Turns out, this looked just fine for my purposes. I updated all the occurrences of these post type
icons to use the invertable class, and declared victory.
Getting fancier?
Are there better ways to make this happen? Possibly. There might even be ways to simplify the color changes down to just a few lines with a lot of selectors. Also, I think I’ve seen mention of color variables. I could define all the light and dark colors in one place, then just refer to them later by variable name. That way, if I ever want to update the look of the site, I’d just have a few lines at the top of the file to change.
On the other hand, that kind of major overhaul isn’t likely to happen very often, so it’s probably not worth the effort to add that layer of abstraction.

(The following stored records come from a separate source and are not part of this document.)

These calculated values have been blurred a little, so none is exact

compound  symmetry  system  method  remark  result
BN  P63/mmc  Sn(i), q = +2, hexagonal  approximate r2SCAN  -  activation energy for migration (within the (0 0 1) plane) 0.38 eV
SiO2  P3221  Ga migration by the interstitial mechanism, α-quartz, charge +1  approximate r2SCAN  -  migration barrier (along [0 0 1]) 0.54 eV
A-type La2O3  -  nearest-neighbor pair of a H atom at an interstitial site and a H interstitial  approximate HSE06  -  binding energy of the complex formed via H_i(-1) + H_i(-1) → H_i–H_i(-2) 0.08 eV
silicon  -  C_Si substitutional defect and the Au-on-Si substitution side by side  approximate HSE06  -  binding energy of the -1 complex 0.59 eV
InP  F-43m  Mn migration by the interstitial mechanism, zinc-blende, charge +2, unpaired electrons: 5  approximate r2SCAN  -  hopping barrier for long-range diffusion (in all three dimensions) 1.03 eV
4H-SiC  -  O on C's site next to interstitial H  approximate HSE06  -  binding energy with the Fermi level at mid-gap 1.46 eV
rutile SnO2  -  Ca on Sn's site  approximate HSE06  -  (+1/0) level measured from the valence band maximum 0.19 eV
cubic diamond (C)  -  complex of P at a C site and a vacant C site  approximate HSE06  -  Fermi-level-dependent binding energy at mid-gap 7.92 eV
β-Ga2O3  -  one Li atom in place of a host Ga atom paired with Li occupying one Ga site at nearest-neighbour distance  approximate HSE06  the host may rearrange around Li_Ga–Li_Ga(+2)  equilibrium binding energy at the host's own trapped hole's level 1.47 eV
α-Al2O3  -  nearest-neighbor pair of a Cu interstitial and La on the Al site  approximate HSE06  the host may rearrange around La_Al–Cu_i(-1); the host may rearrange around Cu_i(-1)  pair binding energy (La_Al(0) + Cu_i(-1) → La_Al–Cu_i(-1)) 0.83 eV
polar orthorhombic HfO2  -  H_i-O_i complex  approximate HSE06  -  neutral complex dissociation energy 3.24 eV
Hf0.5Zr0.5O2 in hafnia's polar orthorhombic form, with Hf and Zr in alternate (001) planes  -  La_Zr substitutional defect immediately neighbouring Y occupying one Hf site  approximate HSE06  -  binding energy for La_Zr(-1) + Y_Hf(-1) → La_Zr–Y_Hf(-2) -0.22 eV
HfSiO4  I41/amd  migration of interstitial helium, zircon-type, charge 0  approximate r2SCAN  -  migration barrier (along [0 0 1]) 0.5 eV
GaP  -  Ge_Ga–V_Ga pair in charge state -2, zinc-blende  approximate r2SCAN  -  migration energy (in all three dimensions) 2.35 eV
wurtzite AlN  -  S on N's site next to a vacancy of Al  approximate HSE06  S_N–v_Al can rearrange into a lower defect  location of ε(0/-1) above the valence band edge 2.17 eV
zinc-blende SiGe  F-43m  V_Ge-F_i complex, an ordered alloy  approximate HSE06  v_Ge–F_i can rearrange into a lower defect; v_Ge(0) can rearrange into a lower defect; F_i can rearrange into a lower defect  complex binding energy, v_Ge(0) + F_i(-1) → v_Ge–F_i(-1) 3.24 eV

My CSS files remain a disorganized mess, and simply cleaning them up is on my ToDo list. Maybe I’ll enlist the help of some real HTML/CSS nerds (my brother, for example). But most likely, I’ll put this on the backburner, spend a week on it 6 months from now, and then leave it at 80% finished for another 5 years.
Meh. As long as the content is viewable and useful, I’m satisfied.
Overall, though, it was fun learning about and implementing dark mode. It does seem to make a big difference, and it wasn’t difficult to add at all.
UPDATE: Ironically, I hadn’t actually tested this post in dark mode until after it went live. And turns out, the syntax highlighting plugin that was being used for the HTML and CSS examples…didn’t support dark mode. Or, rather, I hadn’t selected an appropriate color scheme for dark mode.
One of the first hits I found had a good suggestion for how to fix this, and so I have. I didn’t do any of the javascript switching that they suggested; I just used the hugo gen chromastyles --style=onedark
command to create the relevant CSS code, and dropped that into my CSS file’s dark mode block.